MY ATTEMPT: cosider $R>0$ and $B_R(0)$ the ball of radius $R$ centered at $0$. Then $\forall x\in B_R(0)$: \begin{equation} |u(x)|\leq C\sqrt{1+|x|}\leq C\sqrt{1+R}=C' \end{equation} Hence on $B_R(0)$ we have that $-C'\leq u(x)\leq C'$ which means that $u$ is bounded from below. Using now Liouville's theorem we can conclude that u is constant on $B_R(0)$ and finally for the arbitrariety of $R$ we can conclude that $u$ is constant on the whole $\mathbb{R}^n$
EDIT: Using the face that $u$ is harmonic we have from the mean value property that for $x$ fixed and for any $r>0$: \begin{equation} u(x)=\dfrac{1}{|\partial B_r(x)|}\int_{\partial B_r(x)} u(y)dS(y) \end{equation}
from which dividing for $\sqrt(1+r)$ on both sides we have: \begin{equation} \dfrac{u(x)}{\sqrt{1+r}}=\dfrac{1}{|\partial B_r(x)|\sqrt{1+r}}\int_{\partial B_r(x)} u(y)dS(y)=\dfrac{1}{|\partial B_r(x)|}\int_{\partial B_r(x)} \dfrac{u(y)}{\sqrt{1+|y|}}dS(y) \end{equation} Now using repeating this argument we get: \begin{equation} \dfrac{|u(x)|}{\sqrt{1+r}}\leq\dfrac{1}{|\partial B_r(x)|}\int_{\partial B_r(x)} \dfrac{u(y)}{\sqrt{1+|y|}}dS(y)\leq C \end{equation} where in the last I have used the Hypothesis of the exercise. At this point we have find that: \begin{equation} -C\sqrt{1+r}\leq u(x)\leq C\sqrt{1+r} \end{equation} which gives a uniform bound for $u(x)$ because of the arbitrariety of $x$.Thus applying Liouville theorem $u$ is harmonic and bounded from below and hence constant.
Here is a way that builds on your idea of showing that $u$ is bounded.
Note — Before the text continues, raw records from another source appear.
O -0.259 9.439 11.728
O 2.132 0.311 11.858
In 1.783 8.74 12.197
O 2.036 5.216 12.3
Ni 3.902 5.833 12.446
In 5.317 8.682 12.421
Ni 0.273 0.521 12.466
Ni 4.003 0.497 12.455
Ni 0.206 5.857 12.549
In 2.409 3.089 12.561
In 5.928 3.021 12.773
O 5.714 6.532 12.831
O 5.862 0.733 13.065
O 0.545 2.286 13.264
O 3.433 9.609 13.396
O 4.246 4.324 13.509
O 0.836 7.345 13.54
O 3.363 1.779 14.107
O 0.31 10.521 14.244
O 5.638 8.834 14.661
O 0.02 5.017 14.78
O 5.908 2.728 15.047
In 5.716 6.408 15.036
O 3.634 7.043 15.056
Ni 0.015 8.925 15.171
In 6.2 0.571 15.264
Ni 4.075 3.09 15.313
Ni 3.749 8.947 15.272
In 2.252 0.532 15.511
Ni 0.249 3.265 15.479
In 1.547 6.64 15.495
O 1.867 9.054 15.845
O 2.274 3.611 15.917
O 4.013 10.647 16.046
O 7.177 7.436 16.25
O 0.489 1.568 16.269
O 4.153 4.38 16.739
C 2.858 4.521 16.724
O 2.206 5.439 17.287

A (121) slab (12 In, 12 Ni and 36 O atoms, net moment 9.9 μB), relaxed in RPBE:
60
Lattice="7.4632 0 0 -0.3015 10.761 0 0 0 22.0196" pbc="T T F"
O 3.786 7.155 7.306
O 3.58 1.738 7.396
O 7.205 3.55 7.427
O 6.693 9.474 7.362
O 1.904 5.056 7.55
In 1.853 2.906 8.021
Ni 0.081 5.302 8.087
O 1.722 10.256 8.05
In 5.394 2.812 8.23
In 2.11 8.137 8.245
Ni 3.623 5.548 8.292
O 0.256 7.124 8.275
In 5.585 7.942 8.319
Ni 0.144 0.015 8.404
Ni 3.767 0.212 8.478
O 5.731 0.696 8.625
O 5.587 5.642 8.658
O 3.591 3.844 9.103
O 3.851 9.272 9.248
O 0.855 1.588 9.374
O 2.987 6.824 9.869
O 0.374 4.616 9.993
O 3.625 1.174 10.337
O 7.168 10.033 10.269
O 5.752 2.83 10.451
O 5.673 7.773 10.597
In 5.738 0.538 10.84
In 6.001 5.588 10.88
Ni 0.151 3.01 11.01
Ni 3.882 3.01 11.01
Ni 0 8.39 11.01
Ni 3.732 8.39 11.01
In 1.764 0.431 11.139
In 2.027 5.482 11.18
O 1.79 9.007 11.422
O 2.013 3.189 11.568
O 4.14 4.846 11.683
O 0.295 6.747 11.751
O 7.391 1.403 12.027
O 4.476 9.956 12.151
O 6.91 4.431 12.646
O 3.612 7.508 12.771
O 4.174 2.176 12.916
O 2.178 0.377 13.362
O 2.033 5.323 13.394
Ni 3.997 5.808 13.542
Ni 0.157 6.004 13.616
Ni 4.142 0.471 13.728
In 1.878 8.838 13.701
O -0.256 9.656 13.745
In 2.371 3.207 13.789
In 5.353 8.643 13.775
Ni 0.22 0.717 13.933
In 5.912 3.114 13.999
O 5.742 6.524 13.969
O 5.861 0.963 14.469
O 0.559 2.47 14.593
O 4.184 4.281 14.624
O 0.77 7.306 14.658
O 3.677 9.626 14.713

A (121) slab with H added as an adsorbate (1 H, 12 In, 12 Ni and 36 O atoms, net moment 9.7 μB), relaxed in RPBE with the first 35 atoms held:
61
Lattice="7.4632 0 0 -0.3015 10.761 0 0 0 22.0196" pbc="T T F"
O 3.58 1.738 6.146
O 3.786 7.155 6.056
O 6.693 9.474 6.112
O 7.205 3.55 6.177
O 1.904 5.056 6.3
In 1.853 2.906 6.771
Ni 0.081 5.302 6.837
O 1.722 10.256 6.8
In 5.394 2.812 6.98
Ni 3.623 5.548 7.042
O 0.256 7.124 7.025
In 2.11 8.137 6.995
In 5.585 7.942 7.069
Ni 0.144 0.015 7.154
Ni 3.767 0.212 7.228
O 5.731 0.696 7.375
O 5.587 5.642 7.408
O 3.591 3.844 7.853
O 3.851 9.272 7.998
O 0.855 1.588 8.124
O 2.987 6.824 8.619
O 0.374 4.616 8.743
O 7.168 10.033 9.019
O 3.625 1.174 9.087
O 5.752 2.83 9.201
O 5.673 7.773 9.347
In 5.738 0.538 9.59
In 6.001 5.588 9.63
Ni 0.151 3.01 9.76
Ni 3.882 3.01 9.76
Ni 0 8.39 9.76
Ni 3.732 8.39 9.76
In 1.764 0.431 9.889
In 2.027 5.482 9.93
O 1.79 9.007 10.172
O 2.013 3.177 10.315
O 4.142 4.852 10.446
O 0.299 6.753 10.525
O 7.387 1.393 10.789
O 4.474 9.959 10.904
O 6.907 4.417 11.389
O 3.607 7.493 11.538
O 4.181 2.159 11.675
O 2.17 0.375 12.121
O 2.022 5.296 12.149
Ni 4.01 5.785 12.31
Ni 0.147 5.937 12.382
In 1.916 8.86 12.416
Ni 4.151 0.466 12.5
In 2.376 3.186 12.53
In 5.344 8.645 12.467
Ni 0.233 0.684 12.709
In 5.92 3.082 12.747
O -0.22 9.585 12.672
O 5.791 6.525 12.752
O 5.87 0.94 13.243
O 0.564 2.454 13.347
O 4.2 4.259 13.386
O 3.686 9.606 13.473
O 0.964 7.227 13.565
H 0.262 7.677 14.069

A (121) slab with OH added as an adsorbate (1 H, 12 In, 12 Ni and 37 O atoms, net moment 8.7 μB), relaxed in RPBE with the first 35 atoms held:
62
Lattice="7.4632 0 0 -0.3015 10.761 0 0 0 22.0196" pbc="T T F"
O 3.58 1.738 6.146
O 3.786 7.155 6.056
O 6.693 9.474 6.112
O 7.205 3.55 6.177
O 1.904 5.056 6.3
In 1.853 2.906 6.771
Ni 0.081 5.302 6.837
O 1.722 10.256 6.8
In 5.394 2.812 6.98
Ni 3.623 5.548 7.042
O 0.256 7.124 7.025
In 2.11 8.137 6.995
In 5.585 7.942 7.069
Ni 0.144 0.015 7.154
Ni 3.767 0.212 7.228
O 5.731 0.696 7.375
O 5.587 5.642 7.408
O 3.591 3.844 7.853
O 3.851 9.272 7.998
O 0.855 1.588 8.124
O 2.987 6.824 8.619
O 0.374 4.616 8.743
O 7.168 10.033 9.019
O 3.625 1.174 9.087
O 5.752 2.83 9.201
O 5.673 7.773 9.347
In 5.738 0.538 9.59
In 6.001 5.588 9.63
Ni 0.151 3.01 9.76
Ni 3.882 3.01 9.76
Ni 0 8.39 9.76
Ni 3.732 8.39 9.76
In 1.764 0.431 9.889
In 2.027 5.482 9.93
O 1.79 9.007 10.172
O 2.024 3.181 10.342
O 4.138 4.857 10.418
O 0.309 6.75 10.497
O 7.398 1.404 10.762
O 4.486 10.123 11.069
O 6.912 4.435 11.369
O 3.622 7.535 11.516
O 4.242 2.195 11.579
O 2.164 0.328 12.059
O 2.051 5.287 12.155
Ni 4.025 5.827 12.269
Ni 0.18 5.987 12.355
In 1.876 8.814 12.44
Ni 4.109 0.516 12.53
O -0.247 9.64 12.524
Ni 0.213 0.709 12.644
In 5.342 8.67 12.561
In 2.446 3.157 12.66
O 5.76 6.552 12.684
In 5.927 3.115 12.761
O 5.908 0.937 13.219
O 0.518 2.475 13.302
O 4.255 4.344 13.34
O 0.798 7.272 13.411
O 3.637 9.619 13.507
O 3.494 1.624 13.981
H 2.968 1.042 14.557

A (121) slab with N added as an adsorbate (12 In, 1 N, 12 Ni and 36 O atoms, net moment 8.8 μB), relaxed in RPBE with the first 35 atoms held:
61
Lattice="7.4632 0 0 -0.3015 10.761 0 0 0 22.0196" pbc="T T F"
O 3.58 1.738 6.146
O 3.786 7.155 6.056
O 6.693 9.474 6.112
O 7.205 3.55 6.177
O 1.904 5.056 6.3
In 1.853 2.906 6.771
Ni 0.081 5.302 6.837
O 1.722 10.256 6.8
In 5.394 2.812 6.98
Ni 3.623 5.548 7.042
O 0.256 7.124 7.025
In 2.11 8.137 6.995
In 5.585 7.942 7.069
Ni 0.144 0.015 7.154
Ni 3.767 0.212 7.228
O 5.731 0.696 7.375
O 5.587 5.642 7.408
O 3.591 3.844 7.853
O 3.851 9.272 7.998
O 0.855 1.588 8.124
O 2.987 6.824 8.619
O 0.374 4.616 8.743
O 7.168 10.033 9.019
O 3.625 1.174 9.087
O 5.752 2.83 9.201
O 5.673 7.773 9.347
In 5.738 0.538 9.59
In 6.001 5.588 9.63
Ni 0.151 3.01 9.76
Ni 3.882 3.01 9.76
Ni 0 8.39 9.76
Ni 3.732 8.39 9.76
In 1.764 0.431 9.889
In 2.027 5.482 9.93
O 1.79 9.007 10.172
O 2.018 3.205 10.335
O 4.146 4.876 10.447
O 0.306 6.753 10.495
O 7.401 1.41 10.766
O 4.493 10.066 10.998
O 6.914 4.458 11.394
O 3.613 7.541 11.525
O 4.204 2.225 11.586
O 2.154 0.345 12.077
O 2.041 5.336 12.156
Ni 4.015 5.854 12.285
Ni 0.157 6.02 12.363
In 1.877 8.832 12.445
In 5.346 8.695 12.518
O -0.245 9.665 12.518
Ni 4.085 0.525 12.568
In 2.416 3.238 12.618
Ni 0.228 0.733 12.663
O 5.753 6.576 12.702
In 5.918 3.141 12.758
O 5.907 0.99 13.247
O 0.542 2.496 13.3
O 4.234 4.355 13.364
O 0.781 7.301 13.416
O 3.647 9.613 13.503
N 3.498 1.476 13.94

A (121) slab with N added as an adsorbate (12 In, 1 N, 12 Ni and 36 O atoms, net moment 9.3 μB), relaxed in RPBE with the first 35 atoms held:
61
Lattice="7.4632 0 0 -0.3015 10.761 0 0 0 22.0196" pbc="T T F"
O 3.58 1.738 6.146
O 3.786 7.155 6.056
O 6.693 9.474 6.112
O 7.205 3.55 6.177
O 1.904 5.056 6.3
In 1.853 2.906 6.771
Ni 0.081 5.302 6.837
O 1.722 10.256 6.8
In 5.394 2.812 6.98
Ni 3.623 5.548 7.042
O 0.256 7.124 7.025
In 2.11 8.137 6.995
In 5.585 7.942 7.069
Ni 0.144 0.015 7.154
Ni 3.767 0.212 7.228
O 5.731 0.696 7.375
O 5.587 5.642 7.408
O 3.591 3.844 7.853
O 3.851 9.272 7.998
O 0.855 1.588 8.124
O 2.987 6.824 8.619
O 0.374 4.616 8.743
O 7.168 10.033 9.019
O 3.625 1.174 9.087
O 5.752 2.83 9.201
O 5.673 7.773 9.347
In 5.738 0.538 9.59
In 6.001 5.588 9.63
Ni 0.151 3.01 9.76
Ni 3.882 3.01 9.76
Ni 0 8.39 9.76
Ni 3.732 8.39 9.76
In 1.764 0.431 9.889
In 2.027 5.482 9.93
O 1.79 9.007 10.172
O 2.026 3.179 10.318
O 4.132 4.853 10.437
O 0.303 6.759 10.599
O 7.4 1.375 10.792
O 4.512 9.944 10.933
O 6.927 4.318 11.304
O 3.55 7.502 11.562
O 4.223 2.137 11.662
O 2.209 0.416 12.123
O 2.046 5.313 12.173
Ni 3.986 5.8 12.312
Ni 0.16 5.92 12.44
In 1.989 8.944 12.352
Ni 4.202 0.459 12.511
In 2.413 3.172 12.516
In 5.396 8.636 12.49
Ni 0.298 0.651 12.734
In 5.957 3.055 12.709
O 5.707 6.534 12.666
O -0.096 9.482 12.788
O 5.924 0.907 13.247
O 0.601 2.434 13.347
O 4.228 4.247 13.358
O 3.723 9.591 13.506
N 0.456 6.079 14.146
O 1.281 5.87 14.945

A (121) slab (16 In, 16 Ni and 48 O atoms, net moment 16 μB), relaxed in r2SCAN with the first 32 atoms held:
80
Lattice="7.3406 0 0 -0.3089 10.4673 0 0 0 24.437" pbc="T T F"
O 5.652 2.68 10.306
In 5.57 0.365 10.683
In 1.742 0.25 10.801
O 5.513 7.387 10.842
Ni 0.154 2.759 10.91
Ni 3.825 2.759 10.91
Ni 0 7.993 10.91
Ni 3.67 7.993 10.91
In 5.907 5.269 11.02
O 1.827 8.599 10.979
In 2.079 5.153 11.137
O 1.997 2.839 11.515
O 4.057 4.529 11.773
O 7.197 1.126 11.888
O 0.453 6.371 11.876
O 4.284 9.506 12.034
O 6.881 3.91 12.403
O 4.278 1.823 12.549
O 3.372 7.045 12.561
O -0.232 8.888 12.664
O 2.136 0.11 12.922
In 1.745 8.263 13.3
In 5.258 8.148 13.417
Ni 0.309 0.19 13.527
Ni 3.979 0.19 13.527
O 1.997 4.818 13.458
Ni 0.154 5.424 13.527
Ni 3.825 5.424 13.527
In 2.392 2.699 13.636
O 5.652 6.029 13.595
In 5.904 2.584 13.754
O 5.822 0.269 14.131
O 6.67 9.067 7.294
O 3.516 1.787 7.361
O 3.745 6.958 7.419
O 7.107 3.552 7.472
O 1.855 5.043 7.687
In 1.803 2.878 8.042
O 1.716 9.959 8.135
In 5.299 2.779 8.189
Ni 3.793 0.199 8.326
Ni 0.073 5.203 8.29
Ni -0.184 10.439 8.293
O 5.674 0.672 8.424
Ni 3.587 5.406 8.38
In 5.537 7.735 8.41
In 2.077 7.913 8.373
O 5.518 5.432 8.764
O 0.262 6.982 8.933
O 3.456 3.725 9.207
O 3.959 9.022 9.22
O 0.785 1.547 9.327
O 3.004 6.532 9.865
O 0.423 4.39 10.014
O 6.93 9.599 10.026
O 3.584 1.031 10.122
O 0.55 1.918 14.315
O 4.235 3.817 14.411
O 3.401 9.027 14.423
O 0.821 6.885 14.572
O 3.348 1.402 15.11
O 7.207 4.395 15.217
O 0.369 9.691 15.23
O 3.563 6.434 15.504
O 5.648 7.984 15.673
O 5.801 2.277 16.013
In 5.628 5.681 16.027
Ni 0.34 2.751 16.111
Ni 4.009 2.978 16.144
In 1.747 5.503 16.064
Ni 0.238 8.01 16.057
Ni 3.752 8.214 16.147
In 6.175 0.17 16.248
O 2.108 3.457 16.302
In 2.331 0.071 16.395
O 1.97 8.373 16.75
O 0.08 6.459 17.018
O 4.059 9.864 16.965
O 0.618 1.162 17.076
O 4.495 4.349 17.143
Relaxed crystal structures

CdTi2O5 (Cmcm), relaxed in HSE06:
{"group": "Cmcm", "cell": {"a": 3.704, "b": 10.863, "c": 11.611}, "sites": [["Cd", "4c", 0, 0.0872, 0.25], ["Ti", "8f", 0, 0.2097, 0.598], ["O", "4c", 0, 0.7079, 0.25], ["O", "8f", 0, 0.0592, 0.6239], ["O", "8f", 0, 0.2362, 0.0729]]}

CdZr2O5 (Cmcm), relaxed in HSE06:
{"group": "Cmcm", "cell": {"a": 3.97, "b": 10.654, "c": 10.988}, "sites": [["Cd", "4c", 0, 0.1839, 0.25], ["Zr", "8f", 0, 0.1355, 0.5661], ["O", "4c", 0, 0.7963, 0.25], ["O", "8f", 0, -0.0457, 0.6051], ["O", "8f", 0, 0.3078, 0.0566]]}

HgTi2O5 (Cmcm), relaxed in HSE06:
{"group": "Cmcm", "cell": {"a": 3.678, "b": 11.159, "c": 11.729}, "sites": [["Hg", "4c", 0, 0.0788, 0.25], ["Ti", "8f", 0, 0.2124, 0.5984], ["O", "4c", 0, 0.71, 0.25], ["O", "8f", 0, 0.0653, 0.6236], ["O", "8f", 0, 0.2354, 0.0715]]}

HgZr2O5 (Cmcm), relaxed in HSE06:
{"group": "Cmcm", "cell": {"a": 3.963, "b": 10.713, "c": 11.186}, "sites": [["Hg", "4c", 0, 0.1765, 0.25], ["Zr", "8f", 0, 0.1368, 0.5668], ["O", "4c", 0, 0.8054, 0.25], ["O", "8f", 0, -0.0452, 0.6014], ["O", "8f", 0, 0.3083, 0.0527]]}

CdTi2O5 (Cmcm), relaxed in r2SCAN:
{"group": "Cmcm", "cell": {"a": 3.707, "b": 10.808, "c": 11.628}, "sites": [["Cd", "4c", 0, 0.0902, 0.25], ["Ti", "8f", 0, 0.2079, 0.5976], ["O", "4c", 0, 0.7114, 0.25], ["O", "8f", 0, 0.0552, 0.6227], ["O", "8f", 0, 0.2361, 0.0737]]}

Relaxed structures: Pnnm Zr2Se(010) on I41/amd YVO4(100)

2 cells of Zr2Se(010) on 2 of YVO4(100), with [001] along [010]; the film is strained by −0.7% and −1.8% in the plane and +1.4% along its normal. The learned potential PET-MAD placed the film on the substrate, for up to three pairs of terminations. DFT then relaxed up to 6 Å on each side of the interface, with the rest of the substrate held and the rest of the film rigid, and the same atoms of each slab alone.

The interface (96 O, 24 Se, 24 V, 24 Y and 48 Zr atoms), relaxed in r2SCAN+rVV10:
216
Lattice="0 7.1039 0 -12.5675 0 0 0 0 50.4" pbc="T T F"
O -6.686 0.001 7.064
O -0.403 0.001 7.064
O -7.448 3.547 7.062
O -1.164 3.547 7.062
O -8.986 1.297 8.197
O -2.703 1.297 8.197
O -11.431 2.249 8.196
O -5.147 2.249 8.196
V -6.292 3.55 8.249
V -0.008 3.55 8.249
O -11.432 4.851 8.191
O -5.148 4.851 8.191
O -8.983 5.801 8.195
O -2.7 5.801 8.195
V -7.842 7.101 8.251
V -1.558 7.101 8.251
Y -9.385 3.549 8.388
Y -3.102 3.549 8.388
Y -11.033 7.101 8.387
Y -4.75 7.101 8.387
O -7.35 3.552 9.627
O -1.067 3.552 9.627
O -6.783 7.098 9.628
O -0.499 7.098 9.628
O -9.89 3.553 10.564
O -3.606 3.553 10.564
O -10.529 7.1 10.566
O -4.245 7.1 10.566
V -9.428 0 11.876
V -3.144 0 11.876
O -8.339 1.308 11.879
O -2.055 1.308 11.879
O -12.079 2.243 11.879
O -5.795 2.243 11.879
V -10.992 3.552 11.875
Y -7.84 3.552 11.851
V -4.708 3.552 11.875
Y -1.556 3.552 11.851
O -12.083 4.859 11.881
O -5.799 4.859 11.881
O -8.339 5.795 11.884
O -2.055 5.795 11.884
Y -6.295 7.103 11.853
Y -0.011 7.103 11.853
O -10.52 0 13.181
O -4.236 0 13.181
O -9.902 3.552 13.181
O -3.618 3.552 13.181
O -6.76 0 14.106
O -0.477 0 14.106
O -7.378 3.552 14.106
O -1.094 3.552 14.106
Y -10.996 0 15.42
V -7.855 0 15.42
Y -4.713 0 15.42
V -1.571 0 15.42
O -8.949 1.313 15.42
O -2.665 1.313 15.42
O -11.473 2.239 15.42
O -5.189 2.239 15.42
Y -9.426 3.552 15.42
V -6.284 3.552 15.42

Al 1.98 5.859 34.44
Al -5.752 8.549 34.44
Al -2.726 8.549 34.44
Al 0.299 8.549 34.44
Al 3.325 8.549 34.44
Al -4.407 11.238 34.44
Al -1.382 11.238 34.44
Al -3.063 13.928 34.44
Nb -3.936 4.077 36.69
Nb -0.911 4.077 36.69
Nb -5.617 6.767 36.69
Nb -2.592 6.767 36.69
Nb 0.434 6.767 36.69
Nb -7.298 9.456 36.69
Nb -4.273 9.456 36.69
Nb -1.247 9.456 36.69
Nb 1.779 9.456 36.69
Nb -5.954 12.146 36.69
Nb -2.928 12.146 36.69
Nb -4.609 14.835 36.69
C -0.781 2.292 37.975
C -2.462 4.981 37.975
C 0.564 4.981 37.975
C -7.169 7.671 37.975
C -4.143 7.671 37.975
C -1.117 7.671 37.975
C 1.909 7.671 37.975
C -5.824 10.361 37.975
C -2.798 10.361 37.975
C 0.228 10.361 37.975
C -4.479 13.05 37.975
C -1.453 13.05 37.975
Nb -2.332 3.197 39.158
Nb 0.694 3.197 39.158
Nb -4.012 5.886 39.158
Nb -0.987 5.886 39.158
Nb 2.039 5.886 39.158
Nb -5.694 8.576 39.158
Nb -2.668 8.576 39.158
Nb 0.358 8.576 39.158
Nb 3.384 8.576 39.158
Nb -4.349 11.266 39.158
Nb -1.323 11.266 39.158
Nb -3.004 13.955 39.158

The strained slab of P63/mmc Nb2AlC(0001) alone (24 Al, 24 C and 48 Nb atoms), relaxed in r2SCAN+rVV10:
96
Lattice="4.0344 8.0688 0 -8.0688 8.0688 0 0 0 25.6" pbc="T T F"
Al -3.816 4.131 6.937
Al -0.79 4.132 6.937
Al -5.497 6.821 6.937
Al -2.471 6.821 6.937
Al 0.555 6.821 6.937
Al -7.178 9.511 6.937
Al -4.152 9.511 6.937
Al -1.126 9.51 6.937
Al 1.899 9.511 6.937
Al -5.833 12.2 6.937
Al -2.808 12.201 6.937
Al -4.489 14.89 6.937
Nb -2.285 3.228 9.171
Nb 0.74 3.228 9.171
Nb -3.966 5.918 9.171
Nb -0.94 5.918 9.171
Nb 2.085 5.918 9.171
Nb -5.647 8.608 9.171
Nb -2.621 8.608 9.171
Nb 0.404 8.608 9.171
Nb 3.43 8.608 9.171
Nb -4.303 11.297 9.171
Nb -1.277 11.297 9.171
Nb -2.958 13.987 9.171
C -0.735 2.311 10.432
C -2.416 5.001 10.432
C 0.609 5.001 10.432
C -7.123 7.691 10.432
C -4.097 7.691 10.432
C -1.072 7.691 10.432
C 1.954 7.691 10.432
C -5.778 10.38 10.432
C -2.753 10.38 10.432
C 0.273 10.38 10.432
C -4.434 13.07 10.432
C -1.408 13.07 10.432
Nb -3.888 4.089 11.69
Nb -0.862 4.089 11.69
Nb -5.569 6.778 11.69
Nb -2.543 6.778 11.69
Nb 0.482 6.778 11.69
Nb -7.25 9.468 11.69
Nb -4.224 9.468 11.69
Nb -1.199 9.468 11.69
Nb 1.827 9.468 11.69
Nb -5.905 12.157 11.69
Nb -2.879 12.158 11.69
Nb -4.56 14.847 11.69
Al -2.358 3.179 13.941
Al 0.668 3.179 13.941
Al -4.039 5.869 13.941
Al -1.013 5.869 13.941
Al 2.013 5.869 13.941
Al -5.72 8.559 13.941
Al -2.694 8.559 13.941
Al 0.332 8.559 13.941
Al 3.358 8.559 13.941
Al -4.375 11.248 13.941
Al -1.349 11.248 13.941
Al -3.03 13.938 13.941
Nb -3.904 4.087 16.19
Nb -0.878 4.087 16.19
Nb -5.585 6.777 16.19
Nb -2.559 6.777 16.19
Nb 0.467 6.777 16.19
Nb -7.266 9.466 16.19
Nb -4.24 9.466 16.19
Nb -1.214 9.466 16.19
Nb 1.811 9.466 16.19
Nb -5.921 12.156 16.19
Nb -2.895 12.156 16.19
Nb -4.576 14.845 16.19
C -0.748 2.302 17.476
C -2.429 4.992 17.476
C 0.596 4.992 17.476
C -7.136 7.681 17.476
C -4.11 7.681 17.476
C -1.085 7.681 17.476
C 1.941 7.681 17.476
C -5.791 10.371 17.476
C -2.766 10.371 17.476
C 0.26 10.371 17.476
C -4.447 13.06 17.476
C -1.421 13.06 17.476
Nb -2.299 3.207 18.658
Nb 0.727 3.207 18.658
Nb -3.98 5.896 18.658
Nb -0.954 5.896 18.658
Nb 2.071 5.896 18.658
Nb -5.661 8.586 18.658
Nb -2.635 8.586 18.658
Nb 0.39 8.586 18.658
Nb 3.416 8.586 18.658
Nb -4.316 11.276 18.658
Nb -1.291 11.276 18.658
Nb -2.971 13.965 18.658

Relaxed structures: Mg2AgAlTe4

In Mg2AgAlTe4, every Ag atom was replaced by Na or Au. Each began in the structure of Mg2AgAlTe4, and the atoms and the lattice relaxed within its symmetry.

Mg2AgAlTe4 (I-42m), relaxed in PBEsol+D3(BJ) (GPAW):
{"group": "I-42m", "cell": {"a": 6.284, "c": 12.325}, "sites": [["Ag", "2a", 0, 0, 0], ["Al", "2b", 0, 0, 0.5], ["Mg", "4d", 0, 0.5, 0.25], ["Te", "8i", 0.2412, 0.2412, 0.6198]]}

Mg2NaAlTe4 (I-42m), relaxed in PBEsol+D3(BJ) (GPAW) (doubtful: it relaxed to a cell whose proportions differ from the given one's by over 8%):
{"group": "I-42m", "cell": {"a": 6.815, "c": 10.942}, "sites": [["Al", "2b", 0, 0, 0.5], ["Mg", "4d", 0, 0.5, 0.25], ["Na", "2a", 0, 0, 0], ["Te", "8i", 0.2262, 0.2262, 0.6274]]}

Mg2AuAlTe4 (I-42m), relaxed in PBEsol+D3(BJ) (GPAW):
{"group": "I-42m", "cell": {"a": 6.246, "c": 12.389}, "sites": [["Al", "2b", 0, 0, 0.5], ["Au", "2a", 0, 0, 0], ["Mg", "4d", 0, 0.5, 0.25], ["Te", "8i", 0.2426, 0.2426, 0.6194]]}

Mg2NaAlTe4 (I-42m), held on the lattice of Mg2AgAlTe4, relaxed in r2SCAN (our DFT code):
{"group": "I-42m", "cell": {"a": 6.433, "c": 12.476}, "sites": [["Al", "2b", 0, 0, 0.5], ["Mg", "4d", 0, 0.5, 0.25], ["Na", "2a", 0, 0, 0], ["Te", "8i", 0.2278, 0.2278, 0.6254]]}

Mg2NaAlTe4 (I-42m), held on the lattice of Mg2AgAlTe4, relaxed in PBEsol (our DFT code):
{"group": "I-42m", "cell": {"a": 6.364, "c": 12.478}, "sites": [["Al", "2b", 0, 0, 0.5], ["Mg", "4d", 0, 0.5, 0.25], ["Na", "2a", 0, 0, 0], ["Te", "8i", 0.2287, 0.2287, 0.6253]]}

Mg2NaAlTe4 (I-42m), held on the lattice of Mg2AgAlTe4, relaxed in PBEsol+D3(BJ) (GPAW):
{"group": "I-42m", "cell": {"a": 6.284, "c": 12.323}, "sites": [["Al", "2b", 0, 0, 0.5], ["Mg", "4d", 0, 0.5, 0.25], ["Na", "2a", 0, 0, 0], ["Te", "8i", 0.2305, 0.2305, 0.6252]]}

The principle of spherical means tells us that for harmonic $u$, $$u(x) = \frac{1}{4\pi r^2}\int_{\partial B(x,r)}u(y)dS(y).$$ That is, $u(x)$ is equal to its average value over the sphere (of any radius) about $x$. Now, on the sphere, $|x| = r$ so that $$\frac{u(x)}{\sqrt{1+r}} = \frac{1}{4\pi r^2}\int_{\partial B(x,r)}\frac{u(y)}{\sqrt{1+|y|}}dS(y).$$ Therefore, $$-C\sqrt{1+r} \leq u(x) \leq C\sqrt{1+r} \quad \forall r>0.$$ For any fixed $r$, we achieve global boundedness because the point $x$ is arbitrary.